> REQUIREMENT: From the video transcript on recording audio with a laptop, list the three points named in the phrase that follows "ideally in every part of the chain".

> GIVEN PASSAGE:
= Beginning of Section =

Join Richard Harrington for an in-depth discussion in this video Recording audio with a laptop, part of Video Gear: Audio.
- So Rich, we're taken a look a quite few, sort of alternatives to the Zoom H4n, including an additional, you know digital audio recorder, we've taken a look at some attachments that we can make to a phone. Now there's one thing that has been traditionally used in sort of field audio recording, and that is the field mixer. Now the field mixer can of course be worn by the audio person, you've often seen that. Somebody wearing a belt pack around their waist, and they have all sorts of wires going in and out, - [Rich] Right. - And you know, that works. But there are also situations where you want sort of a more traditional type field mixer, kind of like what you'd see in edits suite or something like that, and this is a really cool one that we've got right here.
This is from the guys at Behringer, and this is actually a digital audio mixer, in the sense that it connects to something digitally, via USB, and tell us a little bit about it. - It's pretty simple. The idea here, is that you're probably bringing a laptop on location anyways, or access to a computer. - Right. Why not use that computer as the hard drive recorder. And all this does, is it pulls power from the USB port on the computer and it powers a small mixer, and this small mixer has several inputs. We can take a XLR input, plug that in, and actually provide power to a microphone, you see there that it's sending it through, and then next to it, you have two more RCA jacks, so you can decide to use four RCA inputs or use the one XLR, and then also have one set of RCA.
- So two total inputs. - Two total inputs, works fine. They both have controls here for gain, and you can actually adjust the volume there. - [Robbie] Got a little EQ sliders there, as well. - [Rich] Yeah, yep right down here, pretty simple there, So we can dial that in, we can adjust some of the paning, the balance, the lows and the highs. Pretty easy. And then you of course have an actual gain knob, and you can actually monitor the audio right here, at the device. - Which is important, because you know when it comes to monitoring you're going to want to monitor, ideally in every part of the chain, at the source, at the mixer, at the computer. Now Rich, you've gone ahead and plugged this in, and I have the USB connection over here to my computer.
And I've actually just launched Adobe Audition, it's just my sort of tool of choice for recording audio, but any, you know audio app should be able to address this USB device. - It uses the native, standard USB protocols, so as long as your system recognizes that, it will usually just work with plug and play, otherwise your Windows machine may say, oh I need to download a driver, or your Mac may it, but usually it works using the standard, I never had to put a driver in. Rob just plugged it in. - Yeah, I did. So on my Mac, using Audition, I'm here on a track and I'm simply going to arm that track to go to record, I'm not going to record yet, but as you can see from my bouncing audio meters, and my loud boomy voice, it is definitely picking (laughs) me up there.

= End of Section =

> DATA TO EXAMINE:
= Beginning of Section =

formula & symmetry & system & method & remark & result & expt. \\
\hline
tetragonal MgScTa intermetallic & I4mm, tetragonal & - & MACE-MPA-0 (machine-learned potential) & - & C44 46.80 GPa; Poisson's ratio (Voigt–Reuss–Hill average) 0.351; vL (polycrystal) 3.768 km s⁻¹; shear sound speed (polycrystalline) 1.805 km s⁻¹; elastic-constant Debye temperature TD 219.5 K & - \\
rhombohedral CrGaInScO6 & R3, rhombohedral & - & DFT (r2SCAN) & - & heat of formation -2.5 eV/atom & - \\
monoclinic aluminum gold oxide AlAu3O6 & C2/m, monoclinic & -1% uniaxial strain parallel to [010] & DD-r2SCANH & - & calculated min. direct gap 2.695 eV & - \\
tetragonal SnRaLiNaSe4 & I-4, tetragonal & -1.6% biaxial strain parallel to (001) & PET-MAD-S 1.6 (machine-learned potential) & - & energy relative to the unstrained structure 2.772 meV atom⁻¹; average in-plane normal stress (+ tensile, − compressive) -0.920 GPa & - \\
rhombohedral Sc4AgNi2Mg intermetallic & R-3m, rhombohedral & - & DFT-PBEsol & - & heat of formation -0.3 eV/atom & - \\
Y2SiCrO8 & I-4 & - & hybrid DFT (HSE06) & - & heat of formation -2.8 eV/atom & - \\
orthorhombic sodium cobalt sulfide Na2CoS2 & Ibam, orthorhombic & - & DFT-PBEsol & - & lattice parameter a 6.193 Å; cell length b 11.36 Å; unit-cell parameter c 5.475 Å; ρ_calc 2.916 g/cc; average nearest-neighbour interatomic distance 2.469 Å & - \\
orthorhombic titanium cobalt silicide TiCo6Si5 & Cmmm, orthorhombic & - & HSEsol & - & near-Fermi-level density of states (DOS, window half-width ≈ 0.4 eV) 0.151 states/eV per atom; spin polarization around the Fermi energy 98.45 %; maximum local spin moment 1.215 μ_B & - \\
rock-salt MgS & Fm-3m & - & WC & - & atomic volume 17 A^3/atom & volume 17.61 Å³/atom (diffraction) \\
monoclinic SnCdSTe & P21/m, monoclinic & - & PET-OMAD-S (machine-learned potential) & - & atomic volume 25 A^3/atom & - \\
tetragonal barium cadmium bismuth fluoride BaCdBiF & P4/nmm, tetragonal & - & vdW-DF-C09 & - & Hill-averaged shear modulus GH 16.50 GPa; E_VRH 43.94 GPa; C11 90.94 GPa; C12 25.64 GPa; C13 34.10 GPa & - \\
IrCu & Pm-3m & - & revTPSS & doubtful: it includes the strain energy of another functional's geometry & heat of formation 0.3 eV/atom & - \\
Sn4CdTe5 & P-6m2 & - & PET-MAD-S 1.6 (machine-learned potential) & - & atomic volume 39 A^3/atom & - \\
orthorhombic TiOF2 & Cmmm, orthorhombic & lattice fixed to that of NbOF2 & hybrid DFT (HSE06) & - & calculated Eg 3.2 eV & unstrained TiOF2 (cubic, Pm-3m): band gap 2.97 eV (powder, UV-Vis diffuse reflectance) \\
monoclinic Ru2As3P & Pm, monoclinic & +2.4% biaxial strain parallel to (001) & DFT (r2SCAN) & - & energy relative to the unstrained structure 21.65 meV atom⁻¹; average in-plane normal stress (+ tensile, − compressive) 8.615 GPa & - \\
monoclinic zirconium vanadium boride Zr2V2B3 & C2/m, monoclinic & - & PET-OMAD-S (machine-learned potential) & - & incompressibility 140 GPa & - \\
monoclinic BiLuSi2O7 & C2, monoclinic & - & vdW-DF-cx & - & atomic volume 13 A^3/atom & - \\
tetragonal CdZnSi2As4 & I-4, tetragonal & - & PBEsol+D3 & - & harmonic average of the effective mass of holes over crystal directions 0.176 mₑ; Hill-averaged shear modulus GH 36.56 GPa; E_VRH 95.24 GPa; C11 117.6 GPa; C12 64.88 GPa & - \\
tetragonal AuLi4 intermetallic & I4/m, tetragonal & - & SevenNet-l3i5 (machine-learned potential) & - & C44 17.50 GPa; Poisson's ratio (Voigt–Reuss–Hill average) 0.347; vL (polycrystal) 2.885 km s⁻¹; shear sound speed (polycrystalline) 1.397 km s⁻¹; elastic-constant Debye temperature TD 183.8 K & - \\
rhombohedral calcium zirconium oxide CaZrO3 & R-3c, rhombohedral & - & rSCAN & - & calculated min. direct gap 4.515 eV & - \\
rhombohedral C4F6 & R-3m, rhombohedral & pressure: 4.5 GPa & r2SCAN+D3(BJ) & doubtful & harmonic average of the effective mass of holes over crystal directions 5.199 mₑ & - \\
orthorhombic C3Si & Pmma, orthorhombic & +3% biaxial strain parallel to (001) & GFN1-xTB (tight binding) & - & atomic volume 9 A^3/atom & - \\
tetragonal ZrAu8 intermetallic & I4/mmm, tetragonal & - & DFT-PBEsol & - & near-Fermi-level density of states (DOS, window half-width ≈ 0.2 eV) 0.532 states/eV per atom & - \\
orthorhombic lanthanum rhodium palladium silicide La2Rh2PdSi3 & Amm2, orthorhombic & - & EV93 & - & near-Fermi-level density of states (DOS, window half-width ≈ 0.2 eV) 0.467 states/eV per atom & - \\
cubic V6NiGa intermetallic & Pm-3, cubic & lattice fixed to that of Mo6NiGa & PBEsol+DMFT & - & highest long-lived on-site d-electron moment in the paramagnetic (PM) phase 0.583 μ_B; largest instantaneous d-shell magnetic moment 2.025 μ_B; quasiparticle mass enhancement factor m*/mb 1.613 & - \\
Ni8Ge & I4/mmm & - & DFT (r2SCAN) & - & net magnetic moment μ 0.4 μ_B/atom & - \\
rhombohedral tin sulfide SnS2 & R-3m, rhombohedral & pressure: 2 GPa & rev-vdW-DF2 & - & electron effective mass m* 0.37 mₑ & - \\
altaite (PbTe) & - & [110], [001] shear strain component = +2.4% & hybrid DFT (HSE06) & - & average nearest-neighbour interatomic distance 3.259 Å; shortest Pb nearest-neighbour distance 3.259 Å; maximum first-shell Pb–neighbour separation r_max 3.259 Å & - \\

= End of Section =
= Beginning of Section =

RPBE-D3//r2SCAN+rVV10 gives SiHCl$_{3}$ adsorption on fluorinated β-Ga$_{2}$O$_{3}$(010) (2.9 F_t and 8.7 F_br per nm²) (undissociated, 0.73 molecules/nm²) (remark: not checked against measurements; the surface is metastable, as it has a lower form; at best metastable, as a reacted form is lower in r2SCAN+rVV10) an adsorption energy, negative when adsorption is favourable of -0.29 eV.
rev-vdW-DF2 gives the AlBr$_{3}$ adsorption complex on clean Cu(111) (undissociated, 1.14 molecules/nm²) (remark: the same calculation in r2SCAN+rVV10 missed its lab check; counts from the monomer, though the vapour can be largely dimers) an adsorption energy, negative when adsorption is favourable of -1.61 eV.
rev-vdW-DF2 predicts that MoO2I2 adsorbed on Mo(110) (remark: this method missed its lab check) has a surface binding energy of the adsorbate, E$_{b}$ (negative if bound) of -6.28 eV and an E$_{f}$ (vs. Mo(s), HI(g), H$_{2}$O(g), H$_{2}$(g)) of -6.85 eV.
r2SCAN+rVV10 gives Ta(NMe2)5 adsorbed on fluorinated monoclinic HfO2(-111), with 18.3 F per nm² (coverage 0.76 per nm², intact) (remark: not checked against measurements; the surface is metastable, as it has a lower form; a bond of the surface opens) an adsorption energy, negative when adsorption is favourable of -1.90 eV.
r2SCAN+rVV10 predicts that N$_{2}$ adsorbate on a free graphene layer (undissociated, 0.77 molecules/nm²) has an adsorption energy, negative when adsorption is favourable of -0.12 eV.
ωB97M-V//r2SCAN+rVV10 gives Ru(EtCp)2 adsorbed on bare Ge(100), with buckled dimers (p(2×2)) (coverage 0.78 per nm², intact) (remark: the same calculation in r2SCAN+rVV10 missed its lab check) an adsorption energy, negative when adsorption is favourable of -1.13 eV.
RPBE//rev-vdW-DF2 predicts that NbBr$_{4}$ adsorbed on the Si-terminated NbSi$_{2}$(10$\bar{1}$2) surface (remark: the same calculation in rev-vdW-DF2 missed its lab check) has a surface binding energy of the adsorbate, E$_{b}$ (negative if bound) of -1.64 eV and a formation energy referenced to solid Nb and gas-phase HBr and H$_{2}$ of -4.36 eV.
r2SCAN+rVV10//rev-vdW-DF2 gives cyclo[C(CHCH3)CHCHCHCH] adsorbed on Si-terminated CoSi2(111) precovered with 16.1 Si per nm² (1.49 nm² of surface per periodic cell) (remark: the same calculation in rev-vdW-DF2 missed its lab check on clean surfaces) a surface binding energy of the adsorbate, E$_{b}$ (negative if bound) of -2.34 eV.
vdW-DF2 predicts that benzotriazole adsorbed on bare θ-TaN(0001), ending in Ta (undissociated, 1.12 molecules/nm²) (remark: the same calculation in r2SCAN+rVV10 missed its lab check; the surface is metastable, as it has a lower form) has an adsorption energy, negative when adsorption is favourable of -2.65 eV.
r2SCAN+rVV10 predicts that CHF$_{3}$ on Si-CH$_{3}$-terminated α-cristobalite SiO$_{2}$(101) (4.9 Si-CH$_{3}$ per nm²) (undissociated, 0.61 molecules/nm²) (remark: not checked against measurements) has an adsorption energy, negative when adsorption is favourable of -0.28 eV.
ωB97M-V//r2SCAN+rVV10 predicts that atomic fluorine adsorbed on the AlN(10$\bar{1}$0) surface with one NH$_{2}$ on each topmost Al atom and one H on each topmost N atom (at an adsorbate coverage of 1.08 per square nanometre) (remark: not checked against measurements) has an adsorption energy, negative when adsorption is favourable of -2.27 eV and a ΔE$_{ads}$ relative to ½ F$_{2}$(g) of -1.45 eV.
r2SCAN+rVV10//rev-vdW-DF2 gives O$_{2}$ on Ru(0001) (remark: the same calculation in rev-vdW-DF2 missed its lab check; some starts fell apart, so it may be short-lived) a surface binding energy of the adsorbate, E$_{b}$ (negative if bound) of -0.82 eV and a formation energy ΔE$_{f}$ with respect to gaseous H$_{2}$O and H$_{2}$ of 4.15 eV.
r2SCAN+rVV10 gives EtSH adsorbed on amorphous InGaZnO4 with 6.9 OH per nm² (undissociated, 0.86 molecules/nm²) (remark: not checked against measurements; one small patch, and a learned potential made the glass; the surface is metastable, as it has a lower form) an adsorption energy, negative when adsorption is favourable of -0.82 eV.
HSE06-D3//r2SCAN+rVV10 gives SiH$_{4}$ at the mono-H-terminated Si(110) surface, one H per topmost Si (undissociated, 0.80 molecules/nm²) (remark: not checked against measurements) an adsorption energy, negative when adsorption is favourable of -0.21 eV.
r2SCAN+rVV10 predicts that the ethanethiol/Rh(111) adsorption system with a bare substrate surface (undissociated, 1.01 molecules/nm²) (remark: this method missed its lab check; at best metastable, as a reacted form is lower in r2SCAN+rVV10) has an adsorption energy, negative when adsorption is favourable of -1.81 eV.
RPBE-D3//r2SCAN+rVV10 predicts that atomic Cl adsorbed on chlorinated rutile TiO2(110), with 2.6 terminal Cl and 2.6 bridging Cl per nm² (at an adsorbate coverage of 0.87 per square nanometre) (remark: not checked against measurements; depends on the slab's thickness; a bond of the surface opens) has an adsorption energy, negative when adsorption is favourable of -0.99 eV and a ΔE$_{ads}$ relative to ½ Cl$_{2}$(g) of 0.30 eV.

= End of Section =

> ANSWER FOR THIS EXERCISE:
- At the source
- At the mixer
- At the computer